From the New Republic:
During every presidential campaign for the last two decades, liberals have predicted an apocalypse in the Supreme Court. In their dire visions, as many as four justices are always about to retire, meaning that a Republican victory would turn the court radically to the right and lead to the certain overturning of Roe v. Wade.
In each of the past three elections, of course, these hyperbolic predictions have turned out to be wrong. Since 1996, Roe has been supported by a comfortable 6-3 majority, and the Court, controlled by two relatively moderate swing justices, Sandra Day O’Connor and now Anthony Kennedy, has remained fairly centrist. All of this had led some Court-watchers, including me, to conclude that the stakes for the Court in most presidential elections are less dire than many liberals fear.
Not this time. This year, for the first time since the New Deal era, a single election really does have the power to transform the Court–at the very moment that voters, rightly concerned about the tanking economy and the war in Iraq, are looking the other way. Given the fact that the older justices are liberal rather than conservative–and that the oldest, John Paul Stevens, is 88–it’s hard to deny that nominations by John McCain would change the Court far more dramatically than those by Barack Obama. An Obama victory would maintain the current balance of the Court, while a McCain Court could create a solid conservative majority.

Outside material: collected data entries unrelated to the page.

Relaxed structures: GeTe

In strained GeTe, one Te atom in 16 was replaced by As, Sb or Bi. All runs used one cell of 32 atoms, in which the atoms and the lattice normal to the strained plane relaxed.

As substituting for Te in GeTe (R3m), under +1% of biaxial strain in the (0001) plane, 1 in 16, relaxed in PBEsol (GPAW):
{"group": "R3m", "cell": {"a": 16.789, "c": 10.168}, "sites": [["As", "3a", 0, 0, 0.5143], ["Ge", "3a", 0, 0, 0.0026], ["Ge", "9b", 0.0747, 0.1494, 0.6566], ["Ge", "9b", 0.1646, 0.0823, 0.3388], ["Ge", "9b", 0.1669, 0.3338, 0.3358], ["Ge", "18c", 0.0021, 0.2518, 0.0023], ["Te", "9b", 0.0834, 0.1668, 0.1871], ["Te", "9b", 0.1667, 0.0834, 0.8539], ["Te", "9b", 0.1677, 0.3355, 0.8537], ["Te", "18c", 0.0002, 0.249, 0.5213]]}

Sb substituting for Te in GeTe (R3m), under +1% of biaxial strain in the (0001) plane, 1 in 16, relaxed in PBEsol (GPAW):
{"group": "R3m", "cell": {"a": 16.789, "c": 10.226}, "sites": [["Ge", "3a", 0, 0, 0.0005], ["Ge", "9b", 0.0805, 0.161, 0.6636], ["Ge", "9b", 0.164, 0.082, 0.3372], ["Ge", "9b", 0.1668, 0.3336, 0.3343], ["Ge", "18c", 0.0009, 0.2507, 0.0014], ["Sb", "3a", 0, 0, 0.5149], ["Te", "9b", 0.0834, 0.1668, 0.1869], ["Te", "9b", 0.1666, 0.0833, 0.8534], ["Te", "9b", 0.1668, 0.3336, 0.8539], ["Te", "18c", 0, 0.2497, 0.5206]]}

Bi substituting for Te in GeTe (R3m), under +1% of biaxial strain in the (0001) plane, 1 in 16, relaxed in PBEsol (GPAW):
{"group": "R3m", "cell": {"a": 16.789, "c": 10.274}, "sites": [["Bi", "3a", 0, 0, 0.5153], ["Ge", "3a", 0, 0, 0.9997], ["Ge", "9b", 0.0826, 0.1652, 0.6662], ["Ge", "9b", 0.1656, 0.0828, 0.3345], ["Ge", "9b", 0.1668, 0.3336, 0.3337], ["Ge", "18c", 0.0004, 0.2503, 0.0013], ["Te", "9b", 0.0006, 0.5003, 0.5207], ["Te", "9b", 0.0835, 0.1671, 0.1867], ["Te", "9b", 0.1667, 0.0833, 0.854], ["Te", "18c", 0.0001, 0.2501, 0.521]]}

What’s at stake is not only Roe v. Wade, but issues directly tied to the current concerns of the public: among them, Congress’s power to regulate the economy as well as limits on the president’s power to act unilaterally in the war on terrorism. Although McCain claims to favor justices who will defer to the political branches, the most likely Republican nominees are hardly consistent advocates of judicial deference. Voters who are hoping McCain will nominate relatively moderate judicial mavericks should think again.
It’s true that certain kinds of conservative nominees would change the Court more dramatically than others. Activist conservatives, who yearn for the resurrection of what they call the Constitution in Exile, would be far more likely to challenge Congress and to strike down a range of federal regulations, from health care and the environment to the economic bailout. By contrast, deferential conservatives, who believe in judicial minimalism across the board, would generally uphold laws passed by Congress as well as the states.
Many prominent conservatives are confident that McCain, who has never cared much about the judiciary, would placate his conservative base by appointing activist movement conservatives. “It’s a standard move in Republican coalition politics for someone who might not be seen as a movement conservative–like John McCain and, initially, George W. Bush–to win the support of the conservative base by putting legal conservatives in charge of picking judges,” says John Yoo, former deputy assistant attorney general in the Bush administration. (The head of McCain’s judicial advisory committee, for instance, is Ted Olson, the former Bush solicitor general who argued and won Bush v. Gore.)